“Introduction”
I’m relatively new to C++. I went through all the basic stuff and managed to build 2-3 simple interpreters for my programming languages.
The first thing that gave and still gives me a headache: Implementing the type system of my language in C++
Think of that: Ruby, Python, PHP and Co. have a lot of built-in types which obviously are implemented in C.
So what I first tried was to make it possible to give a value in my language three possible types: Int, String and Nil.
I came up with this:
enum ValueType
{
Int, String, Nil
};
class Value
{
public:
ValueType type;
int intVal;
string stringVal;
};
Yeah, wow, I know. It was extremely slow to pass this class around as the string allocator had to be called all the time.
Next time I’ve tried something similar to this:
enum ValueType
{
Int, String, Nil
};
extern string stringTable[255];
class Value
{
public:
ValueType type;
int index;
};
I would store all strings in stringTable and write their position to index. If the type of Value was Int, I just stored the integer in index, it wouldn’t make sense at all using an int index to access another int, or?
Anyways, the above gave me a headache too. After some time, accessing the string from the table here, referencing it there and copying it over there grew over my head – I lost control. I had to put the interpreter draft down.
Now: Okay, so C and C++ are statically typed.
-
How do the main implementations of the languages mentioned above handle the different types in their programs (fixnums, bignums, nums, strings, arrays, resources,…)?
-
What should I do to get maximum speed with many different available types?
-
How do the solutions compare to my simplified versions above?

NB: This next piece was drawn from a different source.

DFT (r2SCAN) predicts that Ba2PtSi3 (space group Fmmm) has a DOS at the Fermi level (SOC included) of 0.53 per eV per atom.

There are a couple of different things that you can do here. Different solutions have come up in time, and most of them require dynamic allocation of the actual datum (boost::variant can avoid using dynamically allocated memory for small objects –thanks @MSalters).
Pure C approach:
Store type information and a void pointer to memory that has to be interpreted according to the type information (usually an enum):
In C++ you can improve this approach by using classes to simplify the usage, but more importantly you can go for more complex solutions and use existing libraries as boost::any or boost::variant that offer different solutions to the same problem.
Both boost::any and boost::variant store the values in dynamically allocated memory, usually through a pointer to a virtual class in a hierarchy, and with operators that reinterpret (down casts) to the concrete types.